Using the travel advice text, answer these short questions.
1. Between which two cities does the pueblo bus stop in every village?
2. Where should a hitchhiker put the pack while standing on the on-ramp?
3. In which country does the text suggest volunteering on an organic farm with WWOOF?

***** PASSAGE PROVIDED

Carry a good map. Ride to the outskirts of the city. Get off the bus. Walk. Throw away your map. Don’t worry about getting lost. Someone will help you find your way back.

Don’t always take reliable or quick transportation.

Cancel your domestic flights. See the countryside the way it’s meant to be seen. Don’t take the inter-city express bus. Get on the pueblo bus. You might lose some sleep, but you’ll be riding next to Guillermo the farmer and his newly hatched chicks while stopping in every village between Porto and Madrid.

Stick up your thumb.

Don’t listen to those naysayers who tell you it’s dangerous. Sure it can be, but so can taking the bus or flying. People like company in their cars. Stand on the on-ramp, put your pack in front of you, and take off your sunglasses. Stay positive. Before you know it, you’ll be in Bordeaux and will have met several French people that you may or may not have understood a single word with.

 

Get out to the countryside and small towns.

Show up in a town that has nothing of touristic interest. You will actually meet a local. The conversation with babushka might start by her asking why in God’s name you have come here. Don’t do a whirlwind tour of the European capitals. Sure, visit Moscow, but ramble through a string of Russian towns that you will never remember the names of.

Stay a while.

If this technically moves out of the realm of traveling and into vagabonding, so be it. Linger to absorb the local culture. Organize a few weeks exchange in Switzerland using Help Exchange. Volunteer on an organic farm in New Zealand with WWOOF. Teach English in Madrid or rural China. Take a cooking course in Thailand or study meditation or yoga in India. Do a long-distance walk or pilgrimage. Do a cycle tour of Nova Scotia.

**********
***** EXERCISE DATA

crystal, space group, system, theory, remark, result
dipolar dissociation (DD) channel e⁻ + TiCl3(NCO) → [NCO]⁻ + [TiCl3]⁺ + e⁻ (gas phase), -, -, B2GP-PLYP-D3(BJ)//ωB97X-D3(BJ), not checked against measurements, 0 K thermochemical limit for the reaction 9.47 eV
Be/Sn co-substituted wurtzite AlN with cation-site fractions of 12.5% Be and 12.5% Sn, -, "cell and ions relaxed to zero stress, single Al36Be6Sn6N48 SQS cell", r2SCAN, -, longitudinal sound velocity v33^D 9.65 km s⁻¹
"H2O2 on NH-terminated TiN(111), with 1 ML NH in the next-layer N sites", -, "adsorbed as the whole molecule, 1.08 per square nanometre", r2SCAN+rVV10, "an idealized termination; at best metastable, as a reacted form is lower in r2SCAN+rVV10", surface distortion energy 0.08 eV; E(adsorbate in adsorbed geometry) − E(relaxed free adsorbate) 0.01 eV; ΔE_int of the deformed adsorbate and slab -0.58 eV; change in nonlocal dispersion energy on adsorption -0.14 eV; ZPE change on adsorption 0.04 eV; highest-frequency harmonic mode of the adsorbate 3751 cm^-1
polar orthorhombic ZrO2 (space group 29) with cation-site Sm at 6.25% and compensating O vacancies on 1.56% of the O sublattice, -, "stress-free cell, one SQS of composition Zr30Sm2O63, uniform +P to -P reversal, polar ↔ spacer layers", r2SCAN+rVV10, -, average anion displacement relative to the cations 0.518 angstrom; average dynamical charge per anion along the switching path -1.97 e
gas-phase reaction AlCl2(NEtMe) → AlCl2(NHMe) + C2H4, -, -, ωB97M(2)//PBE0-D3(BJ), not checked against measurements, reaction enthalpy at 298 K 78.9 kJ/mol
a-InGaZnO (In:Ga:Zn = 4:1:1), -, "Zn atom (bonded to 5 O at 1.93 to 2.31 Å), undefected host, quenched structure no. 1", HSE06 on r2SCAN geometries, such values missed their lab check; a learned potential made the glass, ⁶⁷Zn NQCC (C_Q) -21.2 MHz
iron–cesium neutral-atom pair in isolation, -, "lowest electronic state found, unrestricted calculation", scalar-relativistic r2SCAN, -, mean-square total spin ⟨S²⟩ at a distance of 2.2 Å 3.90; mean-square total spin ⟨S²⟩ at a distance of 2.4 Å 3.91; mean-square total spin ⟨S²⟩ at a distance of 2.6 Å 3.95
"CoCp2 adsorbed on bare α-quartz SiO2(0001), closed by siloxane bridges", -, "adsorbed as the whole molecule, 0.70 per square nanometre", r2SCAN+rVV10, -, "shortest non-bonded adsorbate H to surface O distance 2.61 angstrom; largest Co-C bond length change, adsorbed minus free molecule 0.073 angstrom; largest Δd(C-C) on adsorption 0.037 angstrom"
"freestanding (111)-oriented Hf0.5Zr0.5O2 thin film 3 cation layers thick, cut from the ferroelectric orthorhombic Pca2_1 phase", -, "polar axis along c, alternating Hf and Zr planes, clean surfaces", r2SCAN+rVV10, not checked against measurements, mean bond length of oxygen with 2 cation neighbours on the negatively polarised face 1.99 angstrom; Bader charge averaged over O atoms bound to 2 cations on the face with negative polarization charge -1.25 e; mean bond length of oxygen with 3 cation neighbours on the negatively polarised face 2.15 angstrom; Bader charge averaged over O atoms bound to 3 cations on the face with negative polarization charge -1.34 e; mean bond length of oxygen with 4 cation neighbours on the negatively polarised face 2.20 angstrom; Bader charge averaged over O atoms bound to 4 cations on the face with negative polarization charge -1.34 e
AlN (aluminum nitride), P63mc, "Al monovacancy at a mixed-type threading dislocation (b = a + c), Burgers vector b = 1/3⟨11-23⟩, ξ ∥ [0001], glide plane (1-100), most stable core structure found, defect spacing of 10.0 Å along the dislocation line", r2SCAN, "this method missed its lab check in Si; the core shifts or is rebuilt, so it depends on the defects' spacing; may not be converged with the cell's size", "segregation energy from the bulk (charge state -2) to the dislocation core (charge state -1), Fermi level at mid-gap, sign chosen so that positive means attraction 5.62 eV; defect–dislocation binding energy for q = +1, positive for attraction 6.97 eV; defect–dislocation binding energy for q = 0, positive for attraction 6.07 eV; defect–dislocation binding energy for q = -1, positive for attraction 6.18 eV; defect–dislocation binding energy for q = -2, positive for attraction 4.88 eV; defect–dislocation binding energy for q = -3, positive for attraction 4.53 eV"
clean (0001) surface of ruthenium, -, "N atom (in C6H18N3Si; bonded to 2 C and Si, and to Ru of the surface; one of 2 alike) of reacted SiH(NMe2)3 (split into C6H18N3Si (on Ru) and H (on Ru)), at a coverage of 0.99/nm²", RPBE ΔSCF on r2SCAN+rVV10 geometries, not checked against measurements; other products may be lower, "shift in nitrogen 1s binding energy from that of nitrogen bonded to 2 C and Si in tris(dimethylamino)silane vapour, on adding the work function of the surface without the adsorbate 0.22 eV"
zinc-blende SiGe, F-43m, "interstitial He, an ordered alloy, in the lowest form on its migration path", HSE06, a rival form or path lies close; not checked against measurements, "triply degenerate eigenvalue of the elastic dipole tensor (q = 0, > 0 for dilatation of the crystal) 2.2 eV"
polar orthorhombic ZrO2 (space group 29) with cation-site Er at 6.25% and compensating O vacancies on 1.56% of the O sublattice, -, "cell and ions relaxed to zero stress, single Zr30Er2O63 SQS cell", r2SCAN, not checked against measurements, mean high-frequency relative permittivity 4.95
TiAlN2, I41/amd, "manganese-on-nitrogen substitution (Mn_{N}), ordered phase of the alloy", r2SCAN, -, QTAIM atomic charge q(Mn) -1.51 e; Mn magnetic moment 0.0 μB; relaxation volume 12.4 Å3; minimum Mn-Ti distance 2.00 angstrom; minimum Mn-Al distance 2.13 angstrom; minimum Mn-N distance 2.15 angstrom
"2×1-reconstructed Si(001), otherwise H-terminated", -, "reaction Cl* + H* → HCl(g) (recombinative desorption) at the two atoms of one dimer (Si-Cl and Sn-H), 2.36 nm² slab cell", HSE06-D3(BJ)//r2SCAN+rVV10 with a CCSD(T) cluster correction, not checked against measurements, "reaction energy with products at infinite separation 2.27 eV; ΔEr to the adsorbed product state, prior to desorption 2.00 eV; energy of desorption of the gaseous product 0.27 eV"
"aqueous conversion of [MoO2(C2H2O3)(OH)(H2O)]⁻ (distorted octahedral, singlet, ligand bound by 1 alcohol O and 1 carboxyl O) to [MoO2(C2H2O3)(OH)]⁻ (square pyramidal, singlet, ligand bound by 1 alcohol O and 1 carboxyl O)", -, "balanced by liquid water; ligand, in any protonation state: glycolate", PBE0-D3(BJ)/SMD//B3LYP-D4 with no outer waters, not checked against measurements, ΔG° at 25 °C -12.2 kJ/mol
In/Y co-substituted wurtzite AlN with cation-site fractions of 16.7% In and 16.7% Y, -, "cell and ions relaxed to zero stress, single Al32In8Y8N48 SQS cell", PBEsol, the same calculation in r2SCAN+rVV10 missed its lab check, in-plane optical dielectric constant (perpendicular to c) 5.58; electronic dielectric constant along [0001] 5.78
4-atom aluminum cluster supported on hydroxylated α-Al2O3(0001) bearing 15.3 bridging OH per square nanometre, -, most stable flat-lying geometry, r2SCAN+rVV10, the flat form isn't level, smallest Al-Al separation within the cluster 2.59 angstrom; shortest distance to a surface O atom 2.10 angstrom; total Bader charge of the cluster 0.45 e; net spin magnetization of the cluster by Hirshfeld partitioning 0.0 μB; cluster adhesion energy referenced to the unrelaxed gas-phase cluster in its supported shape (positive means bound) 1.86 eV
a-WO3 with 4.1 OH/nm² (W native oxide model), -, "HfCl4 adsorbed on a full inhibitor layer of acetic acid (bound by AcOH + OH* → C2H3O2* + H2O; 3.4 per nm²), less one molecule per cell,, lateral cell area: 1.46 nm²", transition-state theory on optB88-vdW//r2SCAN+rVV10, not checked against measurements; a structure isn't fully relaxed; one patch of a glass that a learned potential made; with estimated vibrations, molecular desorption activation energy from the local Arrhenius slope at 250 °C 1.34 eV; common logarithm of k_des in s⁻¹ for the molecularly adsorbed species leaving intact at 150 °C 1.1; common logarithm of k_des in s⁻¹ for the molecularly adsorbed species leaving intact at 250 °C 4.1; common logarithm of k_des in s⁻¹ for the molecularly adsorbed species leaving intact at 350 °C 6.2
Be (beryllium), P63/mmc, "(11-20) facet, 15.8 Å thick slab, stepped cleavage, 3.57 × 7.84 Å surface cell, Be atom 0.93 Å below the topmost atom", r2SCAN, -, d_min(Be-Be) 2.147 angstrom
gas-phase dissociative ionization e⁻ + Ni(MeCp)(allyl) → Ni(MeCp)⁺ + allyl + 2 e⁻, -, -, r2SCAN-D4//ωB97X-D3(BJ), not checked against measurements; the double hybrid and the other functionals disagree; a ground state's spin is unsure, 0 K thermochemical limit for the reaction 9.94 eV
Os (osmium), P63/mmc, "unsupported (10-10) film with a thickness of 0.47 nm, made, thickness 4 atomic layers, two Os-terminated surfaces, each cut 0.79 Å above the underlying layer, T = 300 K, I ∥ [1-210]", r2SCAN, not checked against measurements, ballistic Landauer conductance per unit width at μ − EF = -0.2 eV 8.42 G₀/nm; ballistic Landauer conductance per unit width at μ − EF = -0.1 eV 8.37 G₀/nm; ballistic Landauer conductance per unit width at μ − EF = +0.1 eV 9.12 G₀/nm; ballistic Landauer conductance per unit width at μ − EF = +0.2 eV 8.65 G₀/nm
bare amorphous HfO2, -, "etch step *Hf + *OH + HBr(g) → *Hf-Br + H2O(g) (HBr turning OH into H2O; once the site has reacted with 1 HBr), 1.19 nm² cell", rev-vdW-DF2//r2SCAN+rVV10, not checked against measurements; a better way to the gas may need less; one patch of a glass that a learned potential made, ΔE_des of the gaseous product 0.73 eV
amorphous InGaZnO4 with a low mass density of 5.53 g cm⁻³, -, "O atom (bonded to 3 Ga; 2.99 Å from the defect) at interstitial H (charge -1; as H on metal; nearest metals Zn at 1.6 Å, Ga at 2.0 Å, Zn at 3.0 Å, Zn at 3.1 Å and In at 3.2 Å)", r2SCAN, "not checked against measurements; a learned potential made the glass; usually not the lowest form at this charge; without the cell's charged background, about 0.2 eV higher per unit of positive charge; with the core hole its sign may differ", initial-state O 1s binding energy relative to the average for oxygen in the defect-free film -0.04 eV; initial-state O 1s core-level binding energy shift relative to the same atom in the defect-free structure -0.19 eV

Simulation summary

Compound & System & Method & Remark & Result \\
\hline
amorphous Al2O3 with 7.2 × 10¹⁴ F atoms/cm² & reaction F* + HfCl4 → Cl* + HfFCl3, 1.11 nm² slab cell, gas phase at 10 Pa & transition-state theory on HSE06-D3(BJ)//r²SCAN+rVV10 & r2SCAN+rVV10 missed its lab check on sticking probabilities; a higher saddle may lie on the way; a lower path may exist; includes a rearrangement of the surface; one patch of a glass that a learned potential made; other bonds change too; the saddle may be that of another motion; the slab has a lower form; with estimated vibrations & log10(net TOF / s⁻¹) at 150 °C, without competing reactions 0.0; log10(net TOF / s⁻¹) at 250 °C, without competing reactions 3.2; log10(net TOF / s⁻¹) at 350 °C, without competing reactions 3.8; log10(net TOF / s⁻¹) at 450 °C, without competing reactions 3.5 \\
C dangling bond back-bonded to three Si atoms near the interface of SiO2 on the polar faces of 4H-SiC (model 4) & 0.8 Å into the 4H-SiC from interface 2, the C face, (000-1), of 4H-SiC against SiO2, total charge 0, reaction: C• + H2 → C-H + H & LC-ωPBE & one path at one site in one model; the reactants have a lower arrangement; the same calculation in HSE06 missed its lab check & initial-state energy relative to the isolated neutral dangling bond and gas-phase H2 0.90 eV \\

Calculated properties

According to DFT (r2SCAN), AgPd6Fe (space group P4/mmm, no. 123) has an interband ε2 (3 eV) of 10 and an interband ε2 (5 eV) of 4.9.

At the r2SCAN+rVV10 level, Na3LaSm2Se6 (space group C2/m) shows a mean electron mass of 0.53 electron masses.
crystal & space group & system & experiment & method & remark & ionization potential [eV] \\
\hline
InAlS$_3$ & - & two-dimensional crystal & - & DFT-r2SCAN & - & 7.23 \\
(11$\bar{2}$0) Pb$_2$CdSTe$_2$ surface & P$\bar{3}$m1, #164 & 4.3 Å thick & - & DFT-r2SCAN & - & 5.16 \\
(11$\bar{2}$0) BeZn$_3$S$_2$Se$_2$ surface & R3m, #160 & 5.7 Å thick & - & DFT-PBEsol & - & 5.96 \\
(110) MgHfNi$_2$Bi$_2$ surface & I$\bar{4}$2d, #122 & 4.4 Å thick & - & DFT-HSE06 & - & 4.06 \\
AsP & - & sheet & - & DFT (LDA) & - & 5.97 \\
Cs2MoOCl5 & I4mm & (100) surface, 10.7 Å film & - & DFT-HSE06 & - & 6.71 \\
(010) Cs$_2$Li$_3$Br$_5$ surface & C2/m, #12 & 4.3 Å thick & - & DFT-r2SCAN & - & 6.79 \\
Bi3AsSe3 & P21/m & (010) surface, 8.4 Å film & - & DFT (LDA) & - & 4.93 \\
Sr4SbBr5 & C2/m & (010) surface, 9.2 Å film & - & DFT-r2SCAN & - & 3.85 \\
MnAg3S4 & I-42m & (100) surface, 5.6 Å film & - & DFT-HSE06 & - & 5.95 \\
Bi5SbS3Te6 & - & neutral S vacancy (site 2 of 3) in a sheet, 30-atom cell & - & HSE03 & doubtful: the cells may differ in a second way, such as a distortion that only some of them made, so their differences needn't come from the stated change & 5.22 \\
TeSe$_2$ & - & two-dimensional crystal & - & HSEsol & - & 5.76 \\
(001) barium stannate surface & C2/c, #15 & 11.0 Å thick & BaSnO3 (Pm-3m): ionisation energy 7.01 eV & DFT-r2SCAN & - & 4.83 \\
(010) BeZnTe$_2$ surface & Pmc2$_1$, #26 & 7.1 Å thick & - & mTASK & - & 5.35 \\
(001) ScGaO$_3$ surface & C2/c, #15 & 7.9 Å thick & - & DFT-PBEsol & - & 6.33 \\
(11$\bar{2}$0) scandium(III) telluride surface & R$\bar{3}$, #148 & 14.1 Å thick & - & optB86b-vdW & - & 5.54 \\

**********

* _RESULT OF THE EXERCISE_
1. The pueblo bus stops in every village between Porto and Madrid.
2. The hitchhiker should put the pack in front of them.
3. The text suggests volunteering on an organic farm in New Zealand.